**Extract**
***

Tautology (rule of inference)

In propositional logic, tautology is one of two commonly used rules of replacement.[1][2][3] The rules are used to eliminate redundancy in disjunctions and conjunctions when they occur in logical proofs. They are:

The principle of idempotency of disjunction:

P \or P \Leftrightarrow P

and the principle of idempotency of conjunction:

P \and P \Leftrightarrow P

Where "\Leftrightarrow" is a metalogical symbol representing "can be replaced in a logical proof with."

Formal notation

Theorems are those logical formulas \phi where \vdash \phi is the conclusion of a valid proof,[4] while the equivalent semantic consequence \models \phi indicates a tautology.

The tautology rule may be expressed as a sequent:

P \or P \vdash P \,

and

P \and P \vdash P \,

where \vdash is a metalogical symbol meaning that P is a syntactic consequence of P \or P, in the one case, P \and P in the other, in some logical system;

or as a rule of inference:

\frac{P \or P}{\therefore P}

and

\frac{P \and P}{\therefore P}

where the rule is that wherever an instance of "P \or P" or "P \and P" appears on a line of a proof, it can be replaced with "P";

or as the statement of a truth-functional tautology or theorem of propositional logic. The principle was stated as a theorem of propositional logic by Russell and Whitehead in Principia Mathematica as:

(P \or P) \to P \,

and

(P \and P) \to P \,

where P is a proposition expressed in some formal system.

References

  1. Hurley, Patrick (1991). A Concise Introduction to Logic 4th edition. Wadsworth Publishing. pp. 364–5.

***

**Exercise directions**
According to the text on tautology as a rule of inference, in which work did Russell and Whitehead state the principle as a theorem of propositional logic?

***

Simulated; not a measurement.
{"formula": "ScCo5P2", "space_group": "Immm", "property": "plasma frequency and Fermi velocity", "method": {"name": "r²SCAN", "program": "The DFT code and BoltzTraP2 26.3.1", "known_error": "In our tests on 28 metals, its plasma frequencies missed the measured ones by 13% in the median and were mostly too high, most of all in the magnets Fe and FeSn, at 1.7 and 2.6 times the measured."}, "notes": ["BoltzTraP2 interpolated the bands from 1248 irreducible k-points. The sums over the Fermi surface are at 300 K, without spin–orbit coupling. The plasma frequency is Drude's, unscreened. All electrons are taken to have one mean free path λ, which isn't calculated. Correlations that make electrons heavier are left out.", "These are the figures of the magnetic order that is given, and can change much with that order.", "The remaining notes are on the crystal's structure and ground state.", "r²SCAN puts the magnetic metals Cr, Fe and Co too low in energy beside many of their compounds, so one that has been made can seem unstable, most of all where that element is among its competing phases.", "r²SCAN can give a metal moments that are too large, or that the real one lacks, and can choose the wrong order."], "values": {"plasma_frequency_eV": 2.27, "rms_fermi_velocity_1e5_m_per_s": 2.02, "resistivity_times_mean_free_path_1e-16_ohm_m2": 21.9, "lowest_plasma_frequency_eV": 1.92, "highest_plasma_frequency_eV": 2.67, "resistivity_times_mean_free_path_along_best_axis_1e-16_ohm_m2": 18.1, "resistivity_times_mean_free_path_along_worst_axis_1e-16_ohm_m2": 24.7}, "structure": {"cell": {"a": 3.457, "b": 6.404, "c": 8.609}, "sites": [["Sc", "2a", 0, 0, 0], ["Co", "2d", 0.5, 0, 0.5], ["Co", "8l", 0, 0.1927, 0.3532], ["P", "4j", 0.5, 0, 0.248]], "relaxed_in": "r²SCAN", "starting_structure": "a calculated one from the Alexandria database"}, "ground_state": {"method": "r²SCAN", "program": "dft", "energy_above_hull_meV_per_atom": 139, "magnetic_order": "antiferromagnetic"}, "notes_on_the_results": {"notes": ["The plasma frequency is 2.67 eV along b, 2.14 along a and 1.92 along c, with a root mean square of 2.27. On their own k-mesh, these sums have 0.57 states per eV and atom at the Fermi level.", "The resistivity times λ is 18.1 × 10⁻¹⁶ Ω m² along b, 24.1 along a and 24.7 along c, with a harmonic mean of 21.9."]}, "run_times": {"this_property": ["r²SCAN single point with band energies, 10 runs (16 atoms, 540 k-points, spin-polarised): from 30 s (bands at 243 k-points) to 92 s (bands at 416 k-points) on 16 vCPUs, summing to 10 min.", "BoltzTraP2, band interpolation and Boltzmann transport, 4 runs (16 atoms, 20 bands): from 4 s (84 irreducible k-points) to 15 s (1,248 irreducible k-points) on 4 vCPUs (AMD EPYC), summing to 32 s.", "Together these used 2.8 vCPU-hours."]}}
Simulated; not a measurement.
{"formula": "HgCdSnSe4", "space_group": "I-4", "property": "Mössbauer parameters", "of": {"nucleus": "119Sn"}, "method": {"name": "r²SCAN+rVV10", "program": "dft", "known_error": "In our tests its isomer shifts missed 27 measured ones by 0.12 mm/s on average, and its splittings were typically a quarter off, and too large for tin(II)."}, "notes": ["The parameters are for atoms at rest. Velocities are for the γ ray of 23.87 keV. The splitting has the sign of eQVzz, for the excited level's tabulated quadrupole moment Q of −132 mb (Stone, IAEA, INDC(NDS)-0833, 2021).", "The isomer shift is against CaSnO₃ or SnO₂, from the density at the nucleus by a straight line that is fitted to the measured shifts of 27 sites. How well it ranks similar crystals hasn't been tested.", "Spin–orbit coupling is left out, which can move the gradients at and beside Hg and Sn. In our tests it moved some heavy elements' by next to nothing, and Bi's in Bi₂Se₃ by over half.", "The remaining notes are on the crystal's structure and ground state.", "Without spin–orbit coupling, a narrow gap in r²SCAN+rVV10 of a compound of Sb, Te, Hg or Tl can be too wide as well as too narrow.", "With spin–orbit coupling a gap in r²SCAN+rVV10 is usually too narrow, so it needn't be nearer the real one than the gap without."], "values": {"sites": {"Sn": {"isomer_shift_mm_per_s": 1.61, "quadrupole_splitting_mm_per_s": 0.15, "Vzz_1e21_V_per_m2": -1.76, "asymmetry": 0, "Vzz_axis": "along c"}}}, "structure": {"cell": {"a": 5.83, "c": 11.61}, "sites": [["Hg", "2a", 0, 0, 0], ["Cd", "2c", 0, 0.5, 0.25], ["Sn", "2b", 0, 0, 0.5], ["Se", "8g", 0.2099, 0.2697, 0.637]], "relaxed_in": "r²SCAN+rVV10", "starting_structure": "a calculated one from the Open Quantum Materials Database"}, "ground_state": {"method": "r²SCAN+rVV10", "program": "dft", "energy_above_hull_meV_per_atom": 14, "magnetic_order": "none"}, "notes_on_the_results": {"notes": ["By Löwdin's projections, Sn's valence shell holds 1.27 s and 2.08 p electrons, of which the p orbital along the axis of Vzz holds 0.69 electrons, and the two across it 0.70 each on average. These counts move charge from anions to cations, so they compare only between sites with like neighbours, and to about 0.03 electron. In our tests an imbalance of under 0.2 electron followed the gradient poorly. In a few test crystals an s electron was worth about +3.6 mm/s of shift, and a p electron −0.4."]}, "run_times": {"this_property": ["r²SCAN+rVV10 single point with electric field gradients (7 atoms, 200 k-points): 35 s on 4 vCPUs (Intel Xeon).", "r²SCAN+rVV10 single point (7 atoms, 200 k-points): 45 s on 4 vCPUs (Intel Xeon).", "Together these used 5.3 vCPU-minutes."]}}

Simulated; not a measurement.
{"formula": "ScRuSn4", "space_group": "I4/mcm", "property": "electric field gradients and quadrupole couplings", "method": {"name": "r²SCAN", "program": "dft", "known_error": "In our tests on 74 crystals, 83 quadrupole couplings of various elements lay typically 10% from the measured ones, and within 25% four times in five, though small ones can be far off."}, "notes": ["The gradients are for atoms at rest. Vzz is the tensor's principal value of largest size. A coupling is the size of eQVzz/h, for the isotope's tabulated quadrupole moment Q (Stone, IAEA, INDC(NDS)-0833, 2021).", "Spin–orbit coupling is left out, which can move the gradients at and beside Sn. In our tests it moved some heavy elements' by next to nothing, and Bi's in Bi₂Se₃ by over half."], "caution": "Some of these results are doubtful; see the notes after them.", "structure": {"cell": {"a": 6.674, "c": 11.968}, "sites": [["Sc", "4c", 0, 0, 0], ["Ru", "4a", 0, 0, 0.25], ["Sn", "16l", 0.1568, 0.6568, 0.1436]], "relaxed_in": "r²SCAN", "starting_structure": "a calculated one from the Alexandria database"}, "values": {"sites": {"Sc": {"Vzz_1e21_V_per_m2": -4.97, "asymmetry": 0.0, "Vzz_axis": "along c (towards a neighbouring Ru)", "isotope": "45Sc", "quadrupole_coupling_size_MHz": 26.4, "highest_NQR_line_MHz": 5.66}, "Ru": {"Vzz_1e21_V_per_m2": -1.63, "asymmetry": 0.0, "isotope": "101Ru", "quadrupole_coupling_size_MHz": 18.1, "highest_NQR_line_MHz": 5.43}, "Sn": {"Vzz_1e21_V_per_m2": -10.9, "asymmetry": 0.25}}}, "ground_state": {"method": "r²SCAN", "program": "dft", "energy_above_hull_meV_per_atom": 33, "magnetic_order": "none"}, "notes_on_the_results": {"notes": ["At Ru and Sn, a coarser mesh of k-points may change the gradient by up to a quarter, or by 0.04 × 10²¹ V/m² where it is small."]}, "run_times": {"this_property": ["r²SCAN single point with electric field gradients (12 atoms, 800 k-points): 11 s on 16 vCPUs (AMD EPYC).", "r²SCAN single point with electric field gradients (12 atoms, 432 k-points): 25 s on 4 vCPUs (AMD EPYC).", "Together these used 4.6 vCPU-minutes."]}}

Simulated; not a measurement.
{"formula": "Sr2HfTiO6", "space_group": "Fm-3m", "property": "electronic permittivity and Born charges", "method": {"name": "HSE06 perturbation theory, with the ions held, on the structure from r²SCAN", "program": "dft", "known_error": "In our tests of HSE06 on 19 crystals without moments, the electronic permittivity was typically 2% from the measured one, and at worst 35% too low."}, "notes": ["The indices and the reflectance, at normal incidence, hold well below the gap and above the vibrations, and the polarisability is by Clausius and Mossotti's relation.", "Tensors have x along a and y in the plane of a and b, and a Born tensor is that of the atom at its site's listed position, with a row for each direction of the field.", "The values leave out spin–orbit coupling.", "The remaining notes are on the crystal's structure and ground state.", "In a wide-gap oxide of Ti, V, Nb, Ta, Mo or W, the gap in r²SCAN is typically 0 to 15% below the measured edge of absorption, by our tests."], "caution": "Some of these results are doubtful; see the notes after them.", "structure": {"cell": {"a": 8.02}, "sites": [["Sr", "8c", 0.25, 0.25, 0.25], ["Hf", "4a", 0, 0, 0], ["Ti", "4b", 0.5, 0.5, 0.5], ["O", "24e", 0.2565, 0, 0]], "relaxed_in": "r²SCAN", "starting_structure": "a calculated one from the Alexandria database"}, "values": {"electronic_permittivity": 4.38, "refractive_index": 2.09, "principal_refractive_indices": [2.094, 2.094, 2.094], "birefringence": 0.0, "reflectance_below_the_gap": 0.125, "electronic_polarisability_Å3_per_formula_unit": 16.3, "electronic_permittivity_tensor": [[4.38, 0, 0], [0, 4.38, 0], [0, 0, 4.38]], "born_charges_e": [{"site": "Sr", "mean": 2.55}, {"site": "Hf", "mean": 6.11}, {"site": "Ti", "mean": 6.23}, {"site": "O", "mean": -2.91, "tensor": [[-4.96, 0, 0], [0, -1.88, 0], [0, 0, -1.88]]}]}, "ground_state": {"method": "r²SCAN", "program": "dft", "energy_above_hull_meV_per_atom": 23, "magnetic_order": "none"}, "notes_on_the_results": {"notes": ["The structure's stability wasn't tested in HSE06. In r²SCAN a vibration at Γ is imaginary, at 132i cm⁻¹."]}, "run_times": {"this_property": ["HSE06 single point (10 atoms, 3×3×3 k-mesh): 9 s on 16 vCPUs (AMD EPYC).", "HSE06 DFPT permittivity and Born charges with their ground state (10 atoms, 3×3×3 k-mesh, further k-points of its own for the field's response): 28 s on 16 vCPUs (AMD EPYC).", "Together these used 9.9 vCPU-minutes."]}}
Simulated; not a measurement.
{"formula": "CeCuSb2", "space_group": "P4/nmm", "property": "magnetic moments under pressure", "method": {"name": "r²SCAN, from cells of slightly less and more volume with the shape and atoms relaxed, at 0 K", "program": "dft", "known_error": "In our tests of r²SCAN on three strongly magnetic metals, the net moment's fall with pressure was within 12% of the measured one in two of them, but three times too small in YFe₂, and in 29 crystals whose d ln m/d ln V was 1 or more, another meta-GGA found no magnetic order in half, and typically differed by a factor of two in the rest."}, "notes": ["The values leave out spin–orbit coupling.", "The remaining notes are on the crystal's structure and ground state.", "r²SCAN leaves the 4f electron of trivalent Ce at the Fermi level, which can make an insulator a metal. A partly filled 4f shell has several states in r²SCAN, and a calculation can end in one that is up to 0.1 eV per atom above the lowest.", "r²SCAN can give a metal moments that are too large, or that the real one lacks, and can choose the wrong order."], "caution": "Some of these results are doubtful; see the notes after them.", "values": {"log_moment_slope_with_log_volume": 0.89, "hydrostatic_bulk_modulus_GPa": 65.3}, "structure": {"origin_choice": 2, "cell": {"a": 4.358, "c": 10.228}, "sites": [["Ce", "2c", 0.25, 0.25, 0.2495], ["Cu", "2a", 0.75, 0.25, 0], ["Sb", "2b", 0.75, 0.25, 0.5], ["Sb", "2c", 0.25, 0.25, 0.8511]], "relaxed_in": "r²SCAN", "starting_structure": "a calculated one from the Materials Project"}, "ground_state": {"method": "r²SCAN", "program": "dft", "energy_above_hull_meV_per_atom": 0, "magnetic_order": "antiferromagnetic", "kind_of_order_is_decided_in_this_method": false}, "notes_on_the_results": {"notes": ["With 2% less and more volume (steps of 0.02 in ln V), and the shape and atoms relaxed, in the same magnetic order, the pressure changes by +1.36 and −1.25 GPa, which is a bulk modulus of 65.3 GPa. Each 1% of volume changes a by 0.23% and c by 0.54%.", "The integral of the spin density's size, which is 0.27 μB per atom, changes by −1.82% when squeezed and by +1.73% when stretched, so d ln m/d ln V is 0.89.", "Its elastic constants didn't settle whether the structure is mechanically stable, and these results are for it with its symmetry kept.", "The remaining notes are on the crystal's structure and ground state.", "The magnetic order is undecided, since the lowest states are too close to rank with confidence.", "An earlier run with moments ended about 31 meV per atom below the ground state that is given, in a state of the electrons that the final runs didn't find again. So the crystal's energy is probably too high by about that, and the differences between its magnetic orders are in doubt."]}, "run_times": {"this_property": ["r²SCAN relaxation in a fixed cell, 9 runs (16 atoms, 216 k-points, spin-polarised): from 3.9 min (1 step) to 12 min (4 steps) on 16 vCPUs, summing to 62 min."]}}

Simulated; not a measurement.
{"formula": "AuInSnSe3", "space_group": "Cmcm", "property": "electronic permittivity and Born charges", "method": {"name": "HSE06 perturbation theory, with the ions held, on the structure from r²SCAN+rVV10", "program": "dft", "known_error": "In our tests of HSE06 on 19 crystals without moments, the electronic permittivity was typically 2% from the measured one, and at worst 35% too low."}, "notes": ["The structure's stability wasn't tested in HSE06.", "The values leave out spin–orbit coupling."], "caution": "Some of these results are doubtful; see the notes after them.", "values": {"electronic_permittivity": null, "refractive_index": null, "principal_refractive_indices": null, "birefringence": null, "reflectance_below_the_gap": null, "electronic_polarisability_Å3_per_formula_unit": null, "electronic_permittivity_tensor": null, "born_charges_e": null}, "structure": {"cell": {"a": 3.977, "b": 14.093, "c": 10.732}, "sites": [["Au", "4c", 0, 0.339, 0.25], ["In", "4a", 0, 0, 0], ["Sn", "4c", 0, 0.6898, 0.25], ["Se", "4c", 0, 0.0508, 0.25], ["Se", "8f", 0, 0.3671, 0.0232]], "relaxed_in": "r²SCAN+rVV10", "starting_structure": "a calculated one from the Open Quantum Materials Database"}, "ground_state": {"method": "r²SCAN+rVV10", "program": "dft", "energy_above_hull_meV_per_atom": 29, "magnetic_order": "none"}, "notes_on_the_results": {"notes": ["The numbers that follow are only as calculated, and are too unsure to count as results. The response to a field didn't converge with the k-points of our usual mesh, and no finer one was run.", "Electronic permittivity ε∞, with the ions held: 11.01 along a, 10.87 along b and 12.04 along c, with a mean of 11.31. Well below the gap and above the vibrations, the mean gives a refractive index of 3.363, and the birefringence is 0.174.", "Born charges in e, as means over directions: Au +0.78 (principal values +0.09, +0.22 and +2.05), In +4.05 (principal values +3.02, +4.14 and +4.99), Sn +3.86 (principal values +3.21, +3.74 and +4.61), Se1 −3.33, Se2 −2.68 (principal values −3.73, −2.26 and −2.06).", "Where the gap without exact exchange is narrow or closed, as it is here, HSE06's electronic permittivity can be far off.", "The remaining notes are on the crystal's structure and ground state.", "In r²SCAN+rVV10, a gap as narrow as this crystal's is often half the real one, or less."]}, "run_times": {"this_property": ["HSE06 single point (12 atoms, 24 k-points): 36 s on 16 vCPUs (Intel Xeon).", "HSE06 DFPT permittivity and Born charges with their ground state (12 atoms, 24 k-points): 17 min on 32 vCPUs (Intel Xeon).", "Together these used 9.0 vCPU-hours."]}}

***

**Written answer**
Principia Mathematica